Credit value: 15 credits at Level 4
Convenor: Dr Felix Reidl
Assessment: programming exercises (30%) and a data analysis mini-project (70%)

Module description

In this module we cover fundamental aspects of data science and analytics. You will develop basic mathematical knowledge and skills including elements of linear algebra, preliminaries for calculus, as well as discrete probability theory and fundamentals of statistics.

We will show you how to use the popular and powerful language Python to solve computational tasks from these mathematical subjects.
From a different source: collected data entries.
Estimated by a model fitted to DFT

* 4H-silicon carbide in P6₃mc, No. 186, Ga–As complex (Ga_Si–As_C): surrogate HSE06 binding energy (positive if they attract) (As_C(+1) + Ga_Si(-1) → As_C–Ga_Si(0)) 0.56 eV
* rutile tin dioxide, N–Ca complex (N_O–Ca_Sn): ML-HSE06 binding energy (positive if they attract) (Ca_Sn(-1) + N_O(+2) → Ca_Sn–N_O(+1)) 3.29 eV
* aluminum nitride, Mn–vacancy complex (Mnᵢ–v_N): ML-HSE06 binding energy (positive if they attract) (v_N(-1) + Mn_i(0) → v_N–Mn_i(-1)) 2.48 eV
* cubic calcium fluoride in Fm3̄m, No. 225, In–C complex (In_Ca–C_F): surrogate HSE06 binding energy (positive if they attract) (Fermi level at mid-gap) 1.52 eV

Estimates for ideal, clean interfaces

ML-predicted r2SCAN+rVV10 predicts that cubic perovskite KTaO$_3$(110) with a cubic Rb$_2$Se(110) overlayer has a work of separation of 0.78 J m-2. ML-predicted r2SCAN+rVV10 predicts that Sr(111) on top of LaOBr(001) (remark: this method failed a lab check: a work of adhesion's change between two substrates) has a work of separation of 0.4 J m-2. ML-predicted r2SCAN+rVV10 predicts that zircon-type ThSiO$_4$(110) with a rhombohedral MgCN$_2$(01$\bar{1}$2) overlayer has a work of separation of 1.15 J m-2. ML-predicted r2SCAN+rVV10 predicts that orthorhombic Ca$_2$Sn(100) with an orthorhombic TiSi(110) overlayer (remark: this method failed a lab check: work of separation) has a work of separation of 1.47 J m-2. ML-predicted r2SCAN+rVV10 gives tetragonal ThOTe(001) with a monoclinic Y$_2$Si$_2$O$_7$(110) overlayer a work of separation of 0.36 J m-2. ML-predicted r2SCAN+rVV10 predicts that tetragonal InGaSb$_2$(001) [zincblende (100)] with a cubic MgAg(110) overlayer (remark: this method failed a lab check: work of separation) has a work of separation of 1.11 J m-2. ML-predicted r2SCAN+rVV10 predicts that NiAl(110) on top of LiGaO$_2$(100) (remark: this method failed a lab check: a work of adhesion's change between two substrates) has a work of separation of 1.89 J m-2. ML-predicted r2SCAN+rVV10 predicts that rhombohedral Sb$_2$Te$_3$(0001) with a cubic LaSn$_3$(111) overlayer (remark: this method failed a lab check: work of separation) has a work of separation of 0.55 J m-2.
This document contains no calculations or measurements, only machine-learned estimates of what each named method would give. Some random noise has been added.

Here the relaxed separation work (lower of the values for leaving the impurity on the film or on the substrate) for Os(0001) bonded to C54-type TiSi2(010) with Mn at a coverage of 0.38 ML in between (remark: not checked against measurements) is given by estimated r2SCAN as about 4.6 J/m².
For the relaxed adhesion energy (work per area to split the interface, minimized over which surface keeps the impurity) of the interface between Cu(111) and Ta3N5(011) (pseudobrookite structure) containing Cl impurities at 8.9e14 cm⁻² (remark: not checked against measurements), estimated r2SCAN yields 0.2 J/m².
Density functional theory with estimated r2SCAN+rVV10 puts the interfacial work of separation (both surfaces relaxed, impurity retained by the one that binds it more strongly) for TiSi(210) (FeB structure) coated with TiN(001), with 1.1e15 N atoms per square centimetre at the boundary (remark: this method has passed no lab check, and failed one on pairs that react) at 0.79 J/m2.
Estimated r2SCAN predicts the separation energy per unit area (after relaxation, impurity kept on the side that minimizes the energy) for Rh(111) in contact with PtSi(011) (MnP structure) across an interface containing 3.2 atoms of O per square nanometre (remark: not checked against measurements) to be 2.0 J/m2.
With estimated r2SCAN+rVV10, the interfacial work of separation (both surfaces relaxed, impurity retained by the one that binds it more strongly) for the TiN(001)/CaF2(110) (fluorite structure) stack with Mn at a coverage of 0.11 ML between the layers (remark: this method failed a lab check: a work of adhesion's change between two substrates) is about 0.9 J/m2.

Estimated by a model fitted to DFT

At the ML-estimated r2SCAN+rVV10 level, I41/amd ZrSiO4(110) on P3121 Se(10-10) shows an ideal work of separation of 0.2 J m-2.
According to ML-estimated r2SCAN+rVV10, the orthorhombic NiSi (111)/cubic Cu (100) interface has an ideal work of separation of 3.5 J m-2.
According to ML-estimated r2SCAN+rVV10, a film of Mo (110) on Ti2N (101) (remark: this method has passed no lab check, and failed one on pairs that react) has an ideal work of separation of 3.8 J m-2.
At the ML-estimated r2SCAN+rVV10 level, the hexagonal Ta2GaC (0001)/TiSi2 (001) [Cmcm] interface shows an ideal work of separation of 4.6 J m-2.
According to ML-estimated r2SCAN+rVV10, the orthorhombic ZrSi2 (021)/cubic YSb (100) interface has an ideal work of separation of 1.1 J m-2.
At the ML-estimated r2SCAN+rVV10 level, the hexagonal AuSn (0001)/cubic GaSb (111)B interface (remark: this method failed a lab check: work of separation) shows an ideal work of separation of 1.8 J m-2.
At the ML-estimated r2SCAN+rVV10 level, the tetragonal CoGa3 (001)/orthorhombic Cu2ZnSiS4 (110) interface (remark: this method failed a lab check: work of separation) shows an ideal work of separation of 1 J m-2.
At the ML-estimated r2SCAN+rVV10 level, Ti(0001) on N-ended Ta2N(0001) (ε-Fe2N structure) (remark: this method has passed no lab check, and failed one on pairs that react) shows an ideal work of separation of 5.6 J m-2.
According to ML-estimated r2SCAN+rVV10, the tetragonal MoSi2 (110)/cubic Na2O (111) interface (remark: this method failed a lab check: work of separation) has an ideal work of separation of 0.6 J m-2.
According to ML-estimated r2SCAN+rVV10, the orthorhombic MoP2 (010)/cubic ZrB12 (100) interface has an ideal work of separation of 2.1 J m-2.
According to ML-estimated r2SCAN+rVV10, the rhombohedral LiPb (01-12)/monoclinic MoO2 (100) interface has an ideal work of separation of 1.5 J m-2.
At the ML-estimated r2SCAN+rVV10 level, the orthorhombic Y4C5 (010)/orthorhombic TiSi (001) interface shows an ideal work of separation of 3.8 J m-2.
According to ML-estimated r2SCAN+rVV10, the cubic Co2FeAl (100)/cubic Po (100) interface has an ideal work of separation of 2.2 J m-2.
At the ML-estimated r2SCAN+rVV10 level, the hexagonal Nd (0001)/tetragonal MgF2 (101) interface (remark: this method failed a lab check: work of separation) shows an ideal work of separation of 0.6 J m-2.
According to ML-estimated r2SCAN+rVV10, the hexagonal NbN (10-10)/cubic CdSe (100) interface (remark: this method failed a lab check: work of separation) has an ideal work of separation of 0.5 J m-2.
At the ML-estimated r2SCAN+rVV10 level, a film of Pd (111) on VSi-terminated V3Si (001) (remark: this method has passed no lab check, and failed one on pairs that react) shows an ideal work of separation of 5 J m-2.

Estimated by a model fitted to DFT

According to ML-estimated HSE06, a pair made of Y substituting for Hf and the vanadium interstitial in monoclinic hafnium(IV) oxide (remark: shallow levels aren't counted) has a (+2/+1) level relative to the valence band maximum of 2.66 eV.

At the ML-estimated r2SCAN level, mobile interstitial Sn with charge -2 in SiC (space group P63mc) (4H) shows a kinetic barrier to long-range diffusion of 1.98 eV.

In particular, you will become acquainted with popular Python libraries and packages for programming to solve problems arising from linear algebra, probability theory and statistics.

Indicative syllabus

Taxonomy of data
Data representation (histograms, box plots)
Measures of central tendency (mode and the modal class, mean, median)
Measures of dispersion (range, interquartile range and percentiles, variance and standard deviation)
Counting and combinatorics (factorial, binomial coefficient)
Discrete probability (random variables, expectation, variance, and correlation)
Conditional probability and Bayes’ Rule
Common discrete distribution families (binomial, geometric, poisson)
Vector spaces (vector operations, scalar product)
Matrix algebra (matrix product, linear transformations)
Metrics
Tools: Python, Jupyter notebooks, pandas, matplotlib

Learning objectives

By the end of this module, you will have:

knowledge of basic linear algebra and matrix theory, basic discrete probability theory and statistics, and relevant Python libraries and packages
skills in programming in Python to solve computational tasks from linear algebra and discrete probability theory
an understanding of the link between the basic knowledge acquired from the module and data science/analytics applications.